On Tue, 23 Feb 2021 16:04:24 -0700, Graham > wrote:
>On 2021-02-23 2:09 p.m., Boron Elgar wrote:
>> On Tue, 23 Feb 2021 13:09:18 -0700, Graham > wrote:
>>
>>> On 2021-02-23 6:05 a.m., Boron Elgar wrote:
>>
>>>>
>>>> Although the initial dough was done in the mixer, I used stretch and
>>>> fold over the course of the first hour of bulk proofing, then I shaped
>>>> the rolls, allowed them to proof, gave them an eggwash and sprinkled
>>>> on poppy seeds. Baked at 425F on a stone.
>>>>
>>>> https://i.postimg.cc/QdtfPJWY/Kaiser-Rolls-2-22-21.jpg
>>>>
>>> So these are knotted rather than stamped. Are the crusts crunchy or on
>>> the soft side?
>>
>> Crunchy crust. but not the shattery, super thin kind that one can get
>> on some sorts of yeasted dinner rolls.
>
>I've been making soft dinner and hamburger rolls using the Tangzhong
>method and my son's family really like them.
>
>>
>> https://www.youtube.com/watch?v=iY2O...a ndCaf%C3%A9
I have read about this method but never tried it.

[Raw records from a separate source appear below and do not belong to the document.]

First-principles data

When La2Pt3AuGa4 in P-4m2 is calculated with r2SCAN, the absorption cross section per particle volume (C_abs/V) for a small sphere immersed in water, 400 to 700 nm is 25 μm²/μm³ and the absorption cross section per particle volume (C_abs/V) for a small sphere immersed in water, 700 to 1350 nm is 5.2 μm²/μm³.
When Tl8HgO4 in C2/m is calculated with r2SCAN+rVV10, the absorption cross section per particle volume (C_abs/V) for a small sphere immersed in water, 400 to 700 nm is 13 μm²/μm³ and the absorption cross section per particle volume (C_abs/V) for a small sphere immersed in water, 700 to 1350 nm is 3.8 μm²/μm³.
When SrPd2AsP in I4/mmm is calculated with r2SCAN, the absorption cross section per particle volume (C_abs/V) for a small sphere immersed in water, 400 to 700 nm is 25 μm²/μm³ and the absorption cross section per particle volume (C_abs/V) for a small sphere immersed in water, 700 to 1350 nm is 8.1 μm²/μm³.
When Yb3Co2H12 in P-3m1 is calculated with r2SCAN, the absorption cross section per particle volume (C_abs/V) for a small sphere immersed in water, 400 to 700 nm is 4.6 μm²/μm³ and the absorption cross section per particle volume (C_abs/V) for a small sphere immersed in water, 700 to 1350 nm is 12 μm²/μm³.
When Zr3As2P in Immm is calculated with r2SCAN, the absorption cross section per particle volume (C_abs/V) for a small sphere immersed in water, 400 to 700 nm is 17 μm²/μm³ and the absorption cross section per particle volume (C_abs/V) for a small sphere immersed in water, 700 to 1350 nm is 8.5 μm²/μm³.
When Sc5Ir2 in C2/c is calculated with r2SCAN, the absorption cross section per particle volume (C_abs/V) for a small sphere immersed in water, 400 to 700 nm is 16 μm²/μm³ and the absorption cross section per particle volume (C_abs/V) for a small sphere immersed in water, 700 to 1350 nm is 6.6 μm²/μm³.
We ran r2SCAN on YNi2GeP in I4mm and found that its absorption cross section per particle volume (C_abs/V) for a small sphere immersed in water, 400 to 700 nm is 17 μm²/μm³ and its absorption cross section per particle volume (C_abs/V) for a small sphere immersed in water, 700 to 1350 nm is 7.9 μm²/μm³.
We ran r2SCAN on LaNiC2 in Cc and found that its absorption cross section per particle volume (C_abs/V) for a small sphere immersed in water, 400 to 700 nm is 15 μm²/μm³ and its absorption cross section per particle volume (C_abs/V) for a small sphere immersed in water, 700 to 1350 nm is 7.3 μm²/μm³.
When Pd4Cu3Ag2 in C2/m is calculated with r2SCAN, the absorption cross section per particle volume (C_abs/V) for a small sphere immersed in water, 400 to 700 nm is 21 μm²/μm³ and the absorption cross section per particle volume (C_abs/V) for a small sphere immersed in water, 700 to 1350 nm is 4.8 μm²/μm³.
We ran r2SCAN+rVV10 on Y5InSe4 in I4/m and found that its absorption cross section per particle volume (C_abs/V) for a small sphere immersed in water, 400 to 700 nm is 24 μm²/μm³ and its absorption cross section per particle volume (C_abs/V) for a small sphere immersed in water, 700 to 1350 nm is 10 μm²/μm³.
When CaPd4Ga8 in I4/mmm is calculated with r2SCAN, the absorption cross section per particle volume (C_abs/V) for a small sphere immersed in water, 400 to 700 nm is 15 μm²/μm³ and the absorption cross section per particle volume (C_abs/V) for a small sphere immersed in water, 700 to 1350 nm is 4.2 μm²/μm³.
We ran r2SCAN on TiPd12Sb3 in P4/mmm and found that its absorption cross section per particle volume (C_abs/V) for a small sphere immersed in water, 400 to 700 nm is 13 μm²/μm³ and its absorption cross section per particle volume (C_abs/V) for a small sphere immersed in water, 700 to 1350 nm is 3.9 μm²/μm³.
When ScPd5B in P4/mmm is calculated with r2SCAN, the absorption cross section per particle volume (C_abs/V) for a small sphere immersed in water, 400 to 700 nm is 9.7 μm²/μm³ and the absorption cross section per particle volume (C_abs/V) for a small sphere immersed in water, 700 to 1350 nm is 4.9 μm²/μm³.
When Ta2PdS6 in C2/m is calculated with r2SCAN+rVV10, the absorption cross section per particle volume (C_abs/V) for a small sphere immersed in water, 400 to 700 nm is 7.3 μm²/μm³ and the absorption cross section per particle volume (C_abs/V) for a small sphere immersed in water, 700 to 1350 nm is 3.9 μm²/μm³.
We ran r2SCAN on Mn4ZnAlC2 in P-6m2 and found that its absorption cross section per particle volume (C_abs/V) for a small sphere immersed in water, 400 to 700 nm is 14 μm²/μm³ and its absorption cross section per particle volume (C_abs/V) for a small sphere immersed in water, 700 to 1350 nm is 5.3 μm²/μm³.
When Mg4Pd2CuAu in R-3m is calculated with r2SCAN, the absorption cross section per particle volume (C_abs/V) for a small sphere immersed in water, 400 to 700 nm is 25 μm²/μm³ and the absorption cross section per particle volume (C_abs/V) for a small sphere immersed in water, 700 to 1350 nm is 1.4 μm²/μm³.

With this
recommendation, however, I might take the plunge.
>>
>>
>>> They look spectacular and tempt me to make a batch for my teenaged
>>> grandchildren, who have hollow legs.
>>
>> My kid in Taiwan requested some- alas, a week in a post box and
>> customs will not make is possible.
>>
>>> You might be interested in this recipe from a nasty, right wing,
>>> Canadian newspaper:
>>> https://nationalpost.com/life/food/c...baked-to-order
>>
>> I cannot seem to find the actual recipe there. Can you please point
>> me thru my ineptitude?
>>
>> I have made sourdough pecan sticky buns before and I wonder if these
>> are similar- the texture is bolder than an enriched yeast
>> recipe...they are a bit chewier.
>>
>I tried the URL above and it worked. However, try http://tiny.cc/g7kqtz
>
Got it. Thanks! I might have had some blocker on my browser or the
site might have hiccupped on my VPN.